Please find all lines containing "formation" in the listing below and copy them.
Records for this task START
Simulation summary

Formula & Symmetry & Case & Method & Remark & Result & experiment \\
\hline
MgSnO2 & Imma & +1.5% uniaxial strain along [010], other dimensions held & PBE+D3(BJ) & - & mean nearest-neighbour (NN) spacing 2.067 Å; smallest first-neighbour distance of oxygen 2.013 Å; longest O bond length in the first coordination shell 2.231 Å & - \\
WMoSe$_{4}$ & - & two-dimensional crystal & rSCAN & - & ionisation energy 5.5 eV & - \\
Co$_{5}$Pd & Amm2, no. 38 & +3% (001) biaxial strain & DFT-PBEsol & - & unit-cell edge length a 8.358 Å; cell length b 2.617 Å; lattice constant c 12.70 Å; ρ 9.590 g/cm3; mean nearest-neighbour (NN) spacing 2.447 Å; smallest first-neighbour distance of cobalt 2.371 Å & - \\
Si (silicon) & C2/m, no. 12 & - & DFT-PBE & - & calculated E$_{g}$^dir 0.518 eV & Si (phase not stated): smallest direct gap 3.4 eV (4.2 K, at the Γ point) \\
CeIrAs & P6$_{3}$/mmc, no. 194 & - & DFT-PBEsol & without LO-TO splitting & highest-frequency Γ mode without LO–TO splitting 241 cm-1 & - \\
TiAl & P-6m2 & at 8 GPa & DFT-PBE & - & density of electronic states g(E) within roughly 0.2 eV on either side of the Fermi level 1.161 states/eV per atom; mean magnitude of the group velocity on the Fermi surface 3.088 10⁵ m/s & - \\
W$_{2}$MoSi$_{6}$ & C222, no. 21 & +2% (001) biaxial strain & CHGNet 0.3.0 (machine-learned potential) & without LO-TO splitting & highest-frequency Γ mode without LO–TO splitting 348 cm-1 & - \\
beta-SnS & Cmcm & - & MACE-MPA-0+D3(BJ) (machine-learned potential) & - & volume 24 Å³/atom & SnS (Pnma): volume 24.19 Å³/atom (diffraction) \\
In$_{3}$As$_{2}$Sb & P3m1, no. 156 & - & DFT-PBE & - & formation energy per atom -0.2 eV atom⁻¹ & - \\
HfW & Pm$\bar{3}$m, no. 221 & - & LDA (VWN) & - & density of electronic states g(E) within roughly 0.2 eV on either side of the Fermi level 1.532 states/eV per atom; mean magnitude of the group velocity on the Fermi surface 5.135 10⁵ m/s & - \\
Sc$_{2}$LaAlO$_{6}$ & R3, no. 146 & - & DFT-PBE & - & calculated VBM–CBM gap 4.2 eV & - \\
CdI2-type tin diselenide & - & - & PBE+D3(BJ) & without LO-TO splitting & highest-frequency Γ mode without LO–TO splitting 241 cm-1 & - \\
Na$_{2}$SiO$_{3}$ (sodium metasilicate) & Cmc2$_{1}$, no. 36 & +2% (010) biaxial strain & DFT-PBEsol & - & electron band mass 0.46 m_e & - \\
CuGaBr$_{4}$ & P2/m, no. 10 & - & r2SCAN+D3(BJ) & doubtful & hole effective mass m$_{h}$* harmonically averaged over directions 1.561 m_e & - \\
Be$_{3}$ZnO$_{4}$ & Amm2, no. 38 & sheared by +2.4% between the [001] and [010] axes & DFT-HSE06 & - & calculated E$_{g}$^dir 5.529 eV & - \\
K$_{2}$PtC$_{2}$ & P$\bar{3}$m1, no. 164 & +3% (11$\bar{2}$0) biaxial strain & DFT-PBEsol & - & volume 24 Å³/atom & - \\
NbP & I41md & - & AM05 & without LO-TO splitting & highest-frequency Γ mode without LO–TO splitting 391 cm-1 & highest zone-centre phonon 389.2 cm⁻¹ (non-centrosymmetric body-centred tetragonal (NbAs type), single crystal, 300 K, polarized micro-Raman) \\
NaLi$_{5}$As$_{2}$ & P3m1, no. 156 & - & DFT-PBEsol & - & volume 17 Å³/atom & - \\
petedunnite (CaZnSi$_{2}$O$_{6}$) & - & sheared by +0.75% between the [100] and [010] axes & PBE0@PBE & - & calculated E$_{g}$^dir 7.264 eV & - \\
PbB2SnO6 & R-3 & - & DFT-r2SCAN & - & electron band mass 0.52 m_e & - \\
Cd$_{3}$Sn$_{2}$ZnO$_{6}$ & P4mm, no. 99 & - & DFT-r2SCAN & doubtful: it includes the strain energy of another functional's geometry & formation energy per atom -1.0 eV atom⁻¹ & - \\
AlCuO$_{2}$ & P6$_{3}$/mmc, no. 194 & at the lattice parameters of ScCuO$_{2}$ & DFT-PBE & - & mean nearest-neighbour (NN) spacing 1.975 Å; mean Al-site bond distance (CN = 6) 2.094 Å & - \\
CuSbS$_{2}$ (copper antimony disulfide) & P3m1, no. 156 & - & DFT-PBEsol & - & density of electronic states g(E) within roughly 0.2 eV on either side of the Fermi level 0.615 states/eV per atom; mean magnitude of the group velocity on the Fermi surface 3.864 10⁵ m/s & - \\
InGaAlAs3 & Cm & - & PET-MAD-S 1.6 (machine-learned potential) & - & bulk modulus B$_{0}$ 63 GPa & - \\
Records for this task END
• Response to this exercise
In$_{3}$As$_{2}$Sb & P3m1, no. 156 & - & DFT-PBE & - & formation energy per atom -0.2 eV atom⁻¹ & - \\
Cd$_{3}$Sn$_{2}$ZnO$_{6}$ & P4mm, no. 99 & - & DFT-r2SCAN & doubtful: it includes the strain energy of another functional's geometry & formation energy per atom -1.0 eV atom⁻¹ & - \\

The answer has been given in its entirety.